Why do people want to singe their mouths and throats and break out in a sweat for sheer entertainment? It’s the experience generation and their motto is: “been there, done that!” Not only is it an experience, but foodies are building a resistance to such common condiments as Cholula Hot Sauce, Sriracha, and Tabasco, by continually ratcheting up their tolerance for heat:

  • Ethnic food – The trend is catching fire due to the intermingling of global ethnicities and the growing popularity of such spicy ethnic cuisines as Cajun, Hunan, Indian, Mexican, Szechuan, and Thai. Case in point: 80% of consumers eat at least one ethnic cuisine each month. Granted, the most popular ethnic cuisines reportedly are Italian (61%), Mexican (50%), and Chinese (36%). The ethnic trend is best illustrated by the 46,700 Chinese restaurants Chinese Restaurant News reports operate in the U.S., more than McDonald’s (13,837), Burger King (7,257), Wendy’s (5,881), Five Guys (1,391) and Carl’s Jr. (1,068) combined. In comparison, there are roughly 4,200 sushi restaurants, according to market researcher IBISWorld.
  • Spice consumption – According to the American Spice Trade Association, Americans downed more than 1 billion pounds of spices in 2000, up 87% from the 544 million pounds consumed in 1981, and up 485% from 1961’s 171 million pounds. The fastest-growing category: “hot spices” — including black and white pepper, red pepper, ginger, and mustard seed, which now comprise 41% of U.S. spice usage, up 71% since the late 1970s. The use of spices doubled between 1970 and 1990 and will double again between 1990 and 2020, when the market was expected to top $16 billion, up from about $12 billion in 2014.
  • Hot sauce – The best proxy for the market’s interest in hot food may well be the race to create the world’s hottest peppers and sauces. In 2017, Tabasco debuted Tabasco Scorpion Sauce — a sauce that was 20 times hotter than the original. Marketed as a “small batch” with pre-orders starting on July 31, it sold out within a few hours. Tabasco claims that Scorpion Sauce, made from what else, scorpion peppers, registers 50,000 Scoville Heat Units (SHU) on the pungency heat scale, compared to “just” 2,140 SHU for the Original Red Sauce.

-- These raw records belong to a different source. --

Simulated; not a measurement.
{"formula": "C2H12F6N2O6P2U2", "space_group": "P-1", "property": "orbital make-up of the electronic states", "method": {"name": "r²SCAN+rVV10, with Löwdin's projections of the states", "program": "our DFT code", "known_error": "In our tests on 61 crystals, our DFT code and VASP agreed within 0.05 eV on a centre and 1 point on a share nine times in ten, but another choice of orbitals often changes a share by 10 to 60% of itself, and typically moves a centre by 0.1 eV, or by 0.3 for an early metal's d and 0.7 for a metal's p."}, "notes": ["Our DFT code projects the states on free atoms' orbitals, made orthogonal by Löwdin's method, and our own script averages over energy, so counts and shares are approximate.", "A shell's centre is the mean energy of the middle 80% of its filled states, over all its element's atoms, and its marks are the means around their 10% and 90% points. Its count includes its share of the bonds, so a formally empty shell has one too.", "Energies are from the valence-band top, and states are counted down to −12 eV. A shell may have gaps between its marks, so its centre is a mean and needn't be a level. Weight in a distant band can pull a mark far out, and the centre too.", "In reality the 5f states of U are much changed by spin–orbit coupling and by correlation, which are left out, so their figures are only a rough guide.", "The shares of the highest filled and the lowest empty state are means over any states that are degenerate with them. Those within 0.3 eV can differ, since a flatter band nearby can outweigh that state.", "The rest of the states lies in shells that aren't named, such as most elements' outer s, or in no orbital, as between the atoms. Most metals' empty p shells aren't projected on, so their neighbours' counts and shares take in part of that weight.", "The d shell of U is wide enough to take in part of the neighbours' states, so its weight in the filled states can be too high.", "The remaining notes are on the crystal's structure and ground state.", "A partly filled 5f shell has several states in r²SCAN, and a calculation can end in one that is up to 0.1 eV per atom above the lowest, with another gap and another ranking of the magnetic orders.", "The ground state's moments on uranium are the spins alone, without the orbital moments that spin–orbit coupling brings. The real moments on uranium, and their order, may be quite different, or they may vanish.", "r²SCAN puts the filled 5f levels of uranium too high and the empty ones too low, so the real gap may be much wider than r²SCAN's.", "With spin–orbit coupling a gap in r²SCAN+rVV10 is usually too narrow, so it needn't be nearer the real one than the gap without.", "r²SCAN+rVV10 can choose the wrong magnetic order, or give one to a crystal that really has none."], "caution": "Some of these results are doubtful; see the notes after them.", "structure": {"cell": {"a": 6.305, "b": 7.205, "c": 7.768, "alpha": 90.41, "beta": 106.42, "gamma": 110.98}, "sites": [["N", "2i", 0.0955, 0.4336, 0.3087], ["H", "2i", -0.05, 0.2752, 0.4973], ["H", "2i", 0.0135, 0.3168, 0.2067], ["H", "2i", 0.1192, 0.5663, 0.2529], ["H", "2i", 0.2323, 0.6141, 0.6502], ["H", "2i", 0.2639, 0.4394, 0.3755], ["H", "2i", 0.3766, 0.1069, 0.4382], ["U", "2i", 0.4126, 0.2249, 0.8939], ["C", "2i", 0.0522, 0.5921, 0.5683], ["P", "2i", 0.2315, 0.0023, 0.2676], ["O", "2i", 0.0232, 0.0787, 0.7214], ["O", "2i", 0.2634, 0.156, 0.1329], ["O", "2i", 0.3115, 0.8321, 0.2356], ["F", "2i", 0.2805, 0.4904, 0.9556], ["F", "2i", 0.3128, 0.879, 0.8835], ["F", "2i", 0.4185, 0.3893, 0.6597]], "relaxed_in": "r²SCAN+rVV10", "starting_structure": "a measured one from the Crystallography Open Database"}, "values": {"filled_shells": {"N 2p": {"electrons_per_atom": 3.6, "centre_eV": -9.17, "lower_mark_eV": -10.4, "upper_mark_eV": -6.2}, "H 1s": {"electrons_per_atom": 0.6, "centre_eV": -7.42, "lower_mark_eV": -10.3, "upper_mark_eV": -3.7}, "U 6d": {"electrons_per_atom": 1.2, "centre_eV": -6.26, "lower_mark_eV": -8.2, "upper_mark_eV": -4.1}, "U 5f": {"electrons_per_atom": 2.6, "centre_eV": -1.19, "lower_mark_eV": -5.6, "upper_mark_eV": -0.1}, "C 2p": {"electrons_per_atom": 2.8, "centre_eV": -6.81, "lower_mark_eV": -10.1, "upper_mark_eV": -4.5}, "P 3p": {"electrons_per_atom": 1.4, "centre_eV": -7.4, "lower_mark_eV": -9.3, "upper_mark_eV": -5.4}, "O 2p": {"electrons_per_atom": 4.9, "centre_eV": -4.85, "lower_mark_eV": -8.0, "upper_mark_eV": -3.1}, "F 2p": {"electrons_per_atom": 5.5, "centre_eV": -5.26, "lower_mark_eV": -6.5, "upper_mark_eV": -4.3}}, "shares_within_0.3_eV_of_the_valence_band_top_percent": {"U 5f": 93, "F 2p": 3, "O 2p": 2, "the rest": 1}, "shares_within_0.3_eV_of_the_conduction_band_bottom_percent": {"U 5f": 91, "F 2p": 3, "O 2p": 2, "U 6d": 1, "the rest": 1}, "shares_of_the_highest_filled_state_percent": {"U 5f": 89, "F 2p": 5, "O 2p": 3, "the rest": 1}, "shares_of_the_lowest_empty_state_percent": {"U 5f": 92, "F 2p": 3, "O 2p": 2, "U 6d": 1, "the rest": 1}, "other_spins_edge_below_the_valence_band_top_eV": 2.87, "other_spins_edge_above_the_conduction_band_bottom_eV": 0.95, "top_and_bottom_have_opposite_spins": false}, "ground_state": {"method": "r²SCAN+rVV10", "program": "our DFT code", "energy_above_hull_meV_per_atom": 40, "magnetic_order": "ferromagnetic", "kind_of_order_is_decided_in_this_method": false}, "notes_on_the_results": {"notes": ["What a shell has below the lowest energy that is counted, as in the 2s bands of N, O and F, is left out, so its count can be short. That limit may run through a band here, so the marks and centres of N 2p, H 1s and C 2p may depend on it.", "The remaining notes are on the crystal's structure and ground state.", "The magnetic order is undecided, since the lowest states are too close to rank with confidence.", "The gap depends on the order: in r²SCAN+rVV10 and on the same k-points, another state, with opposed spins and no net moment, has a gap that is 0.05 eV wider."]}, "run_times": {"this_property": ["Our DFT code, r²SCAN+rVV10 single point with density of states (32 atoms, 100 k-points, 720-point k-mesh for the density of states, spin-polarised): 7.0 min on 16 vCPUs (AMD EPYC)."]}}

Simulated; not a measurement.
{"formula": "CuAlGeS4", "space_group": "I-4", "property": "dielectric response", "method": {"name": "r²SCAN perturbation theory, at 0 K", "program": "dft", "known_error": "In our tests against measurements, in r²SCAN, electronic permittivities over 5, in transition metals' compounds, were typically 16% too high (12 crystals), and static ones under 20 in those compounds were 13% off (10, mostly measured at room temperature)."}, "notes": ["Our six compounds of Cu had electronic permittivities 15 to 38% too high.", "The indices and the reflectance, at normal incidence, hold well below the gap and above the vibrations, and the polarisability is by Clausius and Mossotti's relation. A single permittivity is a mean over directions, and the single index and the reflectance follow from the mean electronic permittivity. The principal indices are listed lowest first, and the birefringence is their spread.", "Tensors have x along a and y in the plane of a and b, and a Born tensor is that of the atom at its site's listed position, with a row for each direction of the field.", "The listed frequencies are harmonic, at Γ and transverse, with each degenerate set given once. Stability away from Γ wasn't calculated.", "The static permittivity is for a cell that keeps its shape, so it leaves out any part from a piezoelectric strain.", "The remaining notes are on the crystal's structure and ground state.", "r²SCAN puts Cu's and Ag's filled d levels too high, so such a compound's gap is typically 0.6 to 1.1 eV too narrow, and can close."], "caution": "Some of these results are doubtful; see the notes after them.", "values": {"static_permittivity": 8.76, "electronic_permittivity": 6.53, "ionic_permittivity": 2.23, "refractive_index": 2.56, "principal_refractive_indices": [2.491, 2.587, 2.587], "birefringence": 0.096, "reflectance_below_the_gap": 0.191, "electronic_polarisability_Å3_per_formula_unit": 21.8, "static_permittivity_tensor": [[8.55, 0, 0], [0, 8.55, 0], [0, 0, 9.2]], "electronic_permittivity_tensor": [[6.69, 0, 0], [0, 6.69, 0], [0, 0, 6.21]], "born_charges_e": [{"site": "Cu", "mean": 0.54, "tensor": [[0.6, 0.04, 0], [-0.04, 0.6, 0], [0, 0, 0.44]]}, {"site": "Al", "mean": 2.7, "tensor": [[2.37, -0.51, 0], [0.51, 2.37, 0], [0, 0, 3.35]]}, {"site": "Ge", "mean": 2.95, "tensor": [[3.09, 0.4, 0], [-0.4, 3.09, 0], [0, 0, 2.68]]}, {"site": "S", "mean": -1.55, "tensor": [[-1.79, -0.17, -0.8], [-0.2, -1.24, -0.06], [-0.65, 0.22, -1.62]]}], "infrared_active_frequencies_cm-1": [103, 106, 164, 214, 235, 246, 368, 384, 413, 444], "permittivity_that_each_adds": [0.06, 0.1, 0.1, 0.32, 0.12, 0.06, 0.56, 0.11, 0.41, 0.39], "other_optical_frequencies_cm-1": [230, 315, 371], "highest_polar_longitudinal_frequency_cm-1": 468}, "structure": {"cell": {"a": 5.255, "c": 10.185}, "sites": [["Cu", "2a", 0, 0, 0], ["Al", "2c", 0, 0.5, 0.25], ["Ge", "2b", 0, 0, 0.5], ["S", "8g", 0.2391, 0.2496, 0.6287]], "relaxed_in": "r²SCAN", "starting_structure": "a guess, made by putting other elements into another crystal's structure, and relaxing or resizing it with learned potentials"}, "ground_state": {"method": "r²SCAN", "program": "dft", "energy_above_hull_meV_per_atom": 3, "magnetic_order": "none"}, "notes_on_the_results": {"notes": ["The k-mesh may be coarse for the vibrations. It wasn't refined further, since a small error in their forces would change the static permittivity by under 4%.", "Of the 2.23 that the ions add to the mean permittivity, 0.56 comes from the vibration at 368 cm⁻¹ (kinetic energy 69% S and 30% Ge), 0.41 from that at 413 cm⁻¹ (54% Al and 46% S) and 0.39 from that at 444 cm⁻¹ (59% Al and 40% S). The lowest vibration that adds 0.1 or more is at 106 cm⁻¹ (63% Cu, 25% Ge and 10% S), and adds 0.10. The polar vibrations' mean frequency, weighted by what each adds and taken over inverse squares, is 259 cm⁻¹. That leaves out those under 106 cm⁻¹, which together add only 0.06.", "The lowest optical vibration's kinetic energy is 54% Cu and 35% S, and the highest one's 59% Al and 40% S."]}, "run_times": {"this_property": ["r²SCAN DFPT Γ-point phonons, permittivity and Born charges with their ground state (7 atoms, 5×5×5 k-mesh, 7×7×7 k-mesh for the density and further k-points of its own for the field's response): 27 s on 16 vCPUs (AMD EPYC)."]}}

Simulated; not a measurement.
{"formula": "Tl2PbGe2S6", "space_group": "C2/c", "property": "orbital make-up of the electronic states", "method": {"name": "r²SCAN+rVV10, with Löwdin's projections of the states", "program": "our DFT code", "known_error": "In our tests on 61 crystals, our DFT code and VASP agreed within 0.05 eV on a centre and 1 point on a share nine times in ten, but another choice of orbitals often changes a share by 10 to 60% of itself, and typically moves a centre by 0.1 eV, or by 0.3 for an early metal's d and 0.7 for a metal's p."}, "notes": ["Our DFT code projects the states on free atoms' orbitals, made orthogonal by Löwdin's method, and our own script averages over energy, so counts and shares are approximate.", "A shell's centre is the mean energy of the middle 80% of its filled states, over all its element's atoms, and its marks are the means around their 10% and 90% points. Its count includes its share of the bonds, so a formally empty shell has one too.", "Energies are from the valence-band top, and states are counted down to −17 eV. A shell may have gaps between its marks, so its centre is a mean and needn't be a level. Weight in a distant band can pull a mark far out, and the centre too.", "The shares of the highest filled and the lowest empty state are means over any states that are degenerate with them. Those within 0.3 eV can differ, since a flatter band nearby can outweigh that state.", "The rest of the states lies in shells that aren't named, such as most elements' outer s, or in no orbital, as between the atoms.", "These states are calculated without spin–orbit coupling, which would split Pb 6p and Tl 6p.", "The remaining notes are on the crystal's structure and ground state.", "The gap in r²SCAN+rVV10 is typically 20 to 30% too narrow, by our tests.", "With spin–orbit coupling a gap in r²SCAN+rVV10 is usually too narrow, so it needn't be nearer the real one than the gap without."], "structure": {"cell": {"a": 9.118, "b": 14.075, "c": 8.931, "beta": 90.67}, "sites": [["Tl", "8f", 0.0996, 0.1379, 0.4632], ["Pb", "4e", 0, 0.4741, 0.25], ["Ge", "8f", 0.1841, 0.3416, 0.9379], ["S", "8f", 0.0503, 0.3701, 0.5501], ["S", "8f", 0.1946, 0.0402, 0.1598], ["S", "8f", 0.2271, 0.1984, 0.8313]], "relaxed_in": "r²SCAN+rVV10", "starting_structure": "a guess, made by putting other elements into another crystal's structure, and relaxing or resizing it with learned potentials"}, "values": {"filled_shells": {"Tl 6s": {"electrons_per_atom": 1.9, "centre_eV": -4.0, "lower_mark_eV": -5.6, "upper_mark_eV": -0.7}, "Tl 6p": {"electrons_per_atom": 0.9, "centre_eV": null, "lower_mark_eV": null, "upper_mark_eV": -1.0}, "Pb 6s": {"electrons_per_atom": 2.0, "centre_eV": -6.59, "lower_mark_eV": -8.6, "upper_mark_eV": -1.0}, "Pb 6p": {"electrons_per_atom": 1.5, "centre_eV": null, "lower_mark_eV": null, "upper_mark_eV": -1.2}, "Ge 4s": {"electrons_per_atom": 1.2, "centre_eV": -10.02, "lower_mark_eV": -14.8, "upper_mark_eV": -6.3}, "Ge 4p": {"electrons_per_atom": 2.2, "centre_eV": null, "lower_mark_eV": null, "upper_mark_eV": -2.7}, "S 3p": {"electrons_per_atom": 4.6, "centre_eV": -2.31, "lower_mark_eV": -5.8, "upper_mark_eV": -0.6}}, "shares_within_0.3_eV_of_the_valence_band_top_percent": {"S 3p": 76, "Tl 6s": 10, "Pb 6s": 7, "Pb 6p": 2, "Tl 6p": 2, "Ge 4p": 1, "the rest": 2}, "shares_within_0.3_eV_of_the_conduction_band_bottom_percent": {"S 3p": 35, "Ge 4s": 23, "Pb 6p": 14, "Tl 6p": 13, "Ge 4p": 6, "the rest": 9}, "shares_of_the_highest_filled_state_percent": {"S 3p": 74, "Tl 6s": 13, "Pb 6s": 8, "Pb 6p": 2, "Tl 6p": 1, "the rest": 2}, "shares_of_the_lowest_empty_state_percent": {"S 3p": 33, "Ge 4s": 24, "Tl 6p": 15, "Pb 6p": 14, "Ge 4p": 5, "the rest": 9}}, "ground_state": {"method": "r²SCAN+rVV10", "program": "our DFT code", "energy_above_hull_meV_per_atom": 5, "magnetic_order": "none"}, "notes_on_the_results": {"notes": ["Part of Tl 6p lies far down, among the s bands, which pull its lower mark down to −13.0 eV, and can pull its centre too, which comes out at −4.17 eV, so neither is given as a value.", "Part of Pb 6p lies far down, among the s bands, which pull its lower mark down to −12.4 eV, and can pull its centre too, which comes out at −3.57 eV, so neither is given as a value.", "Part of Ge 4p lies far down, among the s bands, which pull its lower mark down to −12.9 eV, and can pull its centre too, which comes out at −6.50 eV, so neither is given as a value."]}, "run_times": {"this_property": ["Our DFT code, r²SCAN+rVV10 single point with density of states (22 atoms, 48 k-points, 448-point k-mesh for the density of states): 2.0 min on 16 vCPUs (Intel Xeon)."]}}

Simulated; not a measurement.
{"formula": "LaSc3(BO3)4", "space_group": "R32", "property": "surface energy and band edges", "of": {"face": "(0 1 -1 2)", "termination": "half a plane of O, with ScB at 0.50 Å, half a plane of O at 0.60 Å and O at 0.88 Å beneath it as cut"}, "method": {"name": "r²SCAN on a slab, with HSE06 for the band edges that are marked so", "program": "dft", "known_error": "In our tests on ten faces, ionisation energies were on average 0.4 eV off in HSE06 and 0.8 in r²SCAN, and up to 1.1 and 1.7 too low (MgO), and seven faces' affinities 0.3 and 0.4 eV off on average, and up to 0.9 and 1.2; the surface energy is untested."}, "notes": ["The band edges are the crystal's own, and leave out the face's states in the gap.", "The cut isn't flat, but goes round some atoms.", "The cut breaks 9.7 Sc–O (2.06 to 2.14 Å) and 3.2 La–O (2.48 Å) bonds per nm², for the two new faces together.", "The slab is bare and stoichiometric. A learned potential (PET-OMat) chose its cut and starting positions, from which r²SCAN relaxed it, with its middle held. A reconstruction may have been missed.", "The remaining notes are on the crystal's structure and ground state.", "The gap in r²SCAN is typically 20 to 30% too narrow, by our tests."], "caution": "Some of these results are doubtful; see the notes after them.", "values": {"surface_energy_J_per_m2": 1.15, "ionisation_energy_eV": 6.4, "electron_affinity_eV": 1.51, "ionisation_energy_hse06_eV": 7.2, "electron_affinity_hse06_eV": 0.82, "gap_at_face_eV": 4.22, "filled_surface_states_above_valence_top_eV": 0.36, "empty_surface_states_below_conduction_bottom_eV": 0.31, "tensile_surface_stress_averaged_over_directions_N_per_m": 1.1, "outer_atoms_move_out_from_slab_middle_A": {"O": -0.32}}, "structure": {"cell": {"a": 9.836, "c": 7.971}, "sites": [["La", "3a", 0, 0, 0], ["Sc", "9d", 0.4513, 0, 0], ["B", "3b", 0, 0, 0.5], ["B", "9e", 0.5508, 0, 0.5], ["O", "9e", 0.1403, 0, 0.5], ["O", "9e", 0.4106, 0, 0.5], ["O", "18f", 0.0208, 0.8075, 0.1824]], "relaxed_in": "r²SCAN", "starting_structure": "a calculated one from the Materials Project", "slab": {"atoms": 100, "thickness_A": 18.0, "surface_cell": {"a": 6.27, "b": 9.84, "gamma": 90.0}}}, "ground_state": {"method": "r²SCAN", "program": "dft", "energy_above_hull_meV_per_atom": 0, "magnetic_order": "none"}, "notes_on_the_results": {"notes": ["The surface stress isn't converged with thickness: a thinner slab gives 0.8 N/m."]}, "run_times": {"this_property": ["The learned potential PET-OMat, first guess at the structure, which DFT may not use (20 atoms): 8 s on 4 vCPUs (Intel Xeon).", "The learned potential PET-OMat, screening and relaxations of candidate slabs, 4 runs: from 3.3 min (at most 128 atoms, 1 face) to 14 min (at most 128 atoms, 12 faces) on 16 vCPUs (AMD EPYC), summing to 30 min.", "r²SCAN single point, 13 runs (cell with vacuum): from 17 s (100 atoms, 2 k-points) to 1.7 min (160 atoms, 8 k-points) on 16 vCPUs (AMD EPYC), summing to 12 min.", "r²SCAN single point, 5 runs: from 17 s (20 atoms, 80 k-points) to 30 s (60 atoms, 4 k-points, cell with vacuum) on 4 vCPUs (AMD EPYC), summing to 1.9 min.", "r²SCAN relaxation in a fixed cell, 8 runs (cell with vacuum): from 24 s (60 atoms, 6 k-points, 5 steps) to 3.0 min (160 atoms, 6 k-points, 8 steps) on 16 vCPUs (AMD EPYC), summing to 11 min.", "r²SCAN single point with band energies, 4 runs (cell with vacuum): from 41 s (60 atoms, 16 k-points, bands at 20 k-points) to 4.3 min (160 atoms, 8 k-points, bands at 17 k-points) on 16 vCPUs (AMD EPYC), summing to 10 min.", "r²SCAN single point with band energies, 2 runs (20 atoms, bands at 1 k-point): 7 s (3×3×3 k-mesh) and 11 s (54 k-points) on 4 vCPUs (AMD EPYC).", "HSE06 single point with band energies (20 atoms, 3×3×3 k-mesh, bands at 2 k-points): 20 s on 16 vCPUs (AMD EPYC).", "HSE06 single point, 4 runs (cell with vacuum): from 24 s (40 atoms, 4 k-points) to 1.9 min (100 atoms, 2 k-points) on 16 vCPUs (AMD EPYC), summing to 4.1 min.", "Together these used 18 vCPU-hours.", "These runs were for 4 cuts of its faces together."]}}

That’s nothing compared to the 16 million SHUs claimed by Blair’s 16 Million Reserve, which is, thankfully, only sold in 1-milliliter vials.
  • Dave’s Insanity – The blow-your-brains-out trend started, where else, in San Francisco where Dave’s Gourmet, founded in 1993 by Dave Hirschkop, sells as many as 1 million bottles each year of Dave’s Insanity Sauce, a sauce that lives up to its billing. Hirschkop invented his sauce out of necessity. After launching an offbeat taqueria in Maryland, called Burrito Madness, Hirschkop needed a way to fend off unruly, drunk kids who annoyingly insisted on frequenting his burrito joint. To return the favor, he created the “hottest hot sauce in the universe.” Unfortunately, the kids liked it. Hirschkop began bottling his sauce and named it “Insanity Sauce” after people told him the sauce was insane.
  • Competition – A wave of competition emerged, including the PuckerButt Pepper Co., owned by Ed Currie, responsible for growing the Carolina Reaper — boasting 2.2 million SHUs and currently the Guinness record holder for the world’s hottest pepper. Like other cultivated peppers, including ghost, naga, and scorpion peppers, the Carolina Reaper targets young males who drive category growth.
  • Experience generation – The Generation X-tasy Ubertrend is pushing the limits of what can be eaten, which is not limited to hot food. Fear Factor, which initially aired on NBC from 2001 to 2006, was famous for its vomit-inducing eating stunts, starting with worms and progressively getting worse. Even forcing contests to drink donkey semen in a segment NBC wisely decided not to air.

If you have any lingering doubts that people will be eating far hotter foods in the future, despite today’s often-heard protestations, perish the thought.
Hot peppers are here to stay and ready to incinerate your palate, and Indian food could well influence the progress of this trend. 🌶🥵

Ubertrend Categorization: Generation X-tasy.